You know you’re not alone, and you really do want to join the club that sticks to its plan for positive change.
Enter Richard Cullinen.
These days, most locals know Cullinen as the Cotati Accordion Festival’s low-key master of ceremonies, a job he has done for the past 15 years. Others recall him as a Cotati City Councilman in the 1990s, when he directed his energies to environmental issues.
Those with longer but possibly hazier memories may recollect when he arrived in 1973 for a party he says lasted 16 years.
Now 66, Cullinen is a substance-abuse counselor for the County of Sonoma who makes a point each January to plan for personal growth and public service. He now lives in Rohnert Park, but holds Cotati close.
“Every New Year, three friends and I get together and spend an entire day on resolutions, goals and projects for the coming year,” he said.
“We start by reviewing the previous year, generally and personally. We make sure to eat really well, feeding our bodies as well as our spirits. I make a black-eyed-pea dish called ‘Hopping John,’ a good-luck food from the South. Then, we reveal our lists for the coming year.”
The writing down and telling each other, says Cullinen, ensures that the resolutions are realized. “Otherwise, it’s too easy to get distracted from a mental list by everyday life.”
His annually renewed daily practices include:
- Cherish every single day.
- Show compassion and empathy for others.
- Practice tolerance and peace.
- Minimize stress.
- Arrive early.
- Avoid rushing.
- Set boundaries.
- Exercise.
- Always be available for my mom.
His overarching goal is to work toward “my completeness as a human being.”
As a semi-retiree, he says, “I’m having the time of my life. I’m in a creative phase, writing fiction and nonfiction.” He likes to think in movie scenes, creating spaces in which action can take place and transformation can occur.
Cullinen’s journey from one-time party animal to philosopher king was not easy.

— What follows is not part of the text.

and the bare levels the strained film's.", "bare_work_function_eV": 5.12}, "fit": "5 cells of PtSi(100) on 11 of TaN(100), with [011] along [01-3], in 105.9 Å² and 232 atoms; the film is strained by +0.8% and −1.7% in the plane and +0.6% along its normal", "values": {"work_of_separation_J_per_m2": 2.72, "shortest_distance_across_A": 1.87, "contact_potential_eV": 1.99}, "standard_errors": {}, "definitions": {"work_of_separation_J_per_m2": "The energy to part the interface into two relaxed slabs, with the film still strained.", "shortest_distance_across_A": "The shortest distance between an atom of the substrate and one of the film.", "contact_potential_eV": "The film's work function less the substrate's, on the bare faces that join."}, "search": ["the learned potential PET-MAD, with D3's dispersion, relaxed 32 placings, and has a work of separation of 2.47 J/m² for this one", "TaN ends, before relaxing and in one cell of its face, in TaN, TaN at 2.2 Å", "PtSi ends, before relaxing and in one cell of its face, in Si, Pt₂ at 1.0 Å, Si at 2.0 Å, Si at 2.8 Å"], "other_endings": [], "bonding": "shortest distance across 1.87 Å (Si–N, the film's atom first); contacts within 1.17 times their covalent radii and 0.7 Å of both atoms' shortest: Si–N 1.9 per nm² at 1.87–1.90 Å, Si–Ta 5.7 per nm² at 2.52–3.12 Å, Pt–Ta 11.3 per nm² at 2.55–3.15 Å", "structure": {"cell_A": [[3.103, 6.206, 0.0], [-12.413, 9.309, 0.0], [0.0, 0.0, 40.32]], "symbols": "Ta N Ta N Ta N Ta N Ta N Ta N Ta N Ta N Ta N Ta N Ta N Ta N Ta N Ta N Ta N Ta N Ta N Ta N Ta N Ta N Ta N Ta N Ta N Ta N Ta N Ta N Ta N Ta N Ta N Ta N Ta N Ta N Ta N Ta N Ta N Ta N Ta N Ta N Ta N Ta N Ta N Ta N Ta N Ta N Ta N Ta N Ta N Ta N Ta N Ta N Ta N Ta N Ta N Ta N Ta N Ta N Ta N Ta N Ta N Ta N Ta N Ta N Ta N Ta N Ta N Ta N Si Pt Pt Si Si Pt Pt Si Si Pt Pt Si Si Pt Pt Si Si Pt Pt Si Si Pt Pt Si Si Pt Pt Si Si Pt Pt Si Si Pt Pt Si Si Pt Pt Si Si Pt Pt Si Si Pt Pt Si Si Pt Pt Si Si Pt Pt Si Si Pt Pt Si Si Pt Pt Si Si Pt Pt Si Si Pt Pt Si Si Pt Pt Si Si Pt Pt Si Si Pt Pt Si Si Pt Pt Si Si Pt Pt Si Si Pt Pt Si Si Pt Pt Si", "substrate_atoms": 132, "positions_from_the_learned_potential_A": [[-8.04, 10.76, 7.32], [-9.59, 9.21, 6.95], [-9.55, 9.23, 9.24], [-8.0, 10.79, 9.49], [-8.05, 10.77, 11.71], [-9.61, 9.22, 11.5], [-9.62, 9.35, 13.74], [-7.95, 10.81, 14.0], [-7.95, 10.84, 16.26], [-9.51, 9.22, 15.97], [-9.76, 9.17, 18.95], [-8.11, 10.67, 18.47], [-8.04, 13.86, 7.32], [-9.59, 12.31, 6.95], [-9.55, 12.33, 9.24], [-8.0, 13.89, 9.49], [-8.05, 13.87, 11.71], [-9.61, 12.32, 11.5], [-9.5, 12.39, 13.69], [-7.85, 13.84, 13.94], [-8.06, 13.88, 16.13], [-9.51, 12.27, 15.91], [-9.64, 12.38, 18.15], [-7.87, 13.82, 18.26], [-4.93, 7.65, 7.32], [-6.48, 6.11, 6.95], [-6.44, 6.13, 9.24], [-4.89, 7.68, 9.49], [-4.95, 7.67, 11.71], [-6.51, 6.11, 11.5], [-6.47, 6.19, 13.72], [-4.87, 7.69, 13.96], [-4.95, 7.76, 16.18], [-6.38, 6.07, 16.0], [-6.53, 6.25, 18.27], [-4.7, 7.67, 18.28], [-4.93, 10.76, 7.32], [-6.48, 9.21, 6.95], [-6.44, 9.23, 9.24], [-4.89, 10.79, 9.49], [-4.95, 10.77, 11.71], [-6.51, 9.22, 11.5], [-6.38, 9.28, 13.69], [-4.83, 10.8, 13.98], [-4.91, 10.78, 16.19], [-6.48, 9.3, 15.91], [-6.36, 9.16, 18.18], [-4.73, 10.67, 18.32], [-8.04, 7.65, 7.32], [-6.48, 12.31, 6.95], [-6.44, 12.33, 9.24], [-8.0, 7.68, 9.49], [-8.05, 7.67, 11.71], [-6.51, 12.32, 11.5], [-6.34, 12.31, 13.71], [-8.01, 7.81, 13.92], [-7.92, 7.67, 16.14], [-6.41, 12.41, 15.97], [-6.35, 12.29, 18.27], [-8.23, 7.82, 18.21], [-1.83, 4.55, 7.32], [-3.38, 3.0, 6.95], [-3.34, 3.02, 9.24], [-1.79, 4.58, 9.49], [-1.84, 4.57, 11.71], [-3.4, 3.01, 11.5], [-3.27, 3.02, 13.68], [-1.82, 4.63, 13.97], [-1.84, 4.63, 16.19], [-3.33, 3.06, 15.91], [-3.33, 2.88, 18.17], [-1.66, 4.41, 18.31], [-1.83, 7.65, 7.32],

“The hallmark of addiction is the dismantling of all the purposeful pieces of who we are as human beings,” he notes.
By the time he hit bottom in 1989, “I had abandoned all my aspirations and dreams. The few people connected to me – not by a bar stool but though the heart and the soul – knew I was dying physically, mentally, spiritually.”
For him, getting sober has meant not just practicing the principles of the recovery community but engaging in public service. He served two terms on City Council, leaving after eight years feeling depleted and mourning the death of the woman he lived with.

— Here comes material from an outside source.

3.13, -9.648], [-8.649, 6.106, -7.562], [-2.164, 1.533, -7.577], [-10.81, 1.517, -7.57], [-0.005, 6.115, -7.55], [-6.485, 1.525, -7.562], [-4.318, 6.122, -7.55], [0.0, 4.586, -5.405], [-8.647, 4.586, -5.405], [-4.324, 4.586, -5.405], [-10.809, 3.057, -5.405], [-6.486, 3.057, -5.405], [-2.162, 3.057, -5.405], [-10.809, 1.529, -3.243], [-6.486, 1.529, -3.243], [-2.162, 1.529, -3.243], [-8.647, 0.0, -3.243], [-4.324, 0.0, -3.243], [0.0, 0.0, -3.243], [-8.647, 4.586, -1.081], [-4.324, 4.586, -1.081], [0.0, 4.586, -1.081], [-6.486, 3.057, -1.081], [-2.162, 3.057, -1.081], [-10.809, 3.057, -1.081], [-6.486, 1.529, 1.081], [-2.162, 1.529, 1.081], [-10.809, 1.529, 1.081], [-4.324, 0.0, 1.081], [0.0, 0.0, 1.081], [-8.647, 0.0, 1.081], [-4.324, 4.586, 3.243], [0.0, 4.586, 3.243], [-8.647, 4.586, 3.243], [-2.162, 3.057, 3.243], [-10.809, 3.057, 3.243], [-6.486, 3.057, 3.243], [-2.162, 1.529, 5.405], [-10.809, 1.529, 5.405], [-6.486, 1.529, 5.405], [0.0, 0.0, 5.405], [-8.647, 0.0, 5.405], [-4.324, 0.0, 5.405], [-10.812, 3.079, 7.537], [-8.634, 4.566, 7.542], [-0.024, 4.576, 7.554], [-6.463, 3.038, 7.57], [-2.188, 3.03, 7.585], [-4.322, 4.585, 7.588], [-0.008, 0.107, 9.61], [-8.64, 0.046, 9.628], [-10.797, 1.56, 9.699], [-6.458, 1.488, 9.735], [-2.213, 1.525, 9.798], [-4.33, 6.027, 9.81], [0.005, 4.614, 11.69], [-8.643, 4.634, 11.779], [-10.788, 3.075, 11.867], [-6.638, 2.913, 11.947], [-4.39, 4.437, 11.974], [-2.12, 3.036, 11.994], [-10.953, 2.016, 14.326], [-12.812, 5.689, 14.376], [-1.38, 2.106, 14.386], [-7.013, 1.795,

“The last 22 years are bonus years, because I was going to die,” Cullinen said. “Now I want to take advantage of every moment I have available to do good things for myself and others.”
In addition to 20 years of volunteering for the Accordion Festival, Cullinen is a director of Minimizing Occurrences of Violence in Everyday Society (MOVES), founded by Judge Arnold Rosenfield. The organization provides public education in the practice of nonviolence as the answer to society’s ills.
“We are coming up with solutions,” Cullinen avers, “and they are all about consensus building and conflict resolution.”
Since Cullinen’s days as Cotati council member and mayor, he said, issues facing the town haven’t changed much.
“Since the passage of Prop 13, cities have to mind the money very carefully. The loss of redevelopment funds is going to make this even harder. Commerce is critical, especially with 101 carrying visitors right on by.”
He remembers his second term as much harder than the first, “with attacks from what was really a small group of individuals.” In retrospect, he advises office holders, citizens and business people troubled by negative naysayers to think of it as part of being in public office, being engaged in life.
“I’ve changed a lot since 2000,” Cullinen said. “I have learned to listen closely to those I don’t agree with. During my years living in Rohnert Park, Jake Mackenzie has asked me to run for office, but my heart is with Cotati.”






Richard is and always will be one of Cotati’s heroes, an ordinary man who accomplished and continues to accomplish extraordinary things. The world is a better place for Richard’s presence. He serves as an inspiration to bring out the good that is in all of us.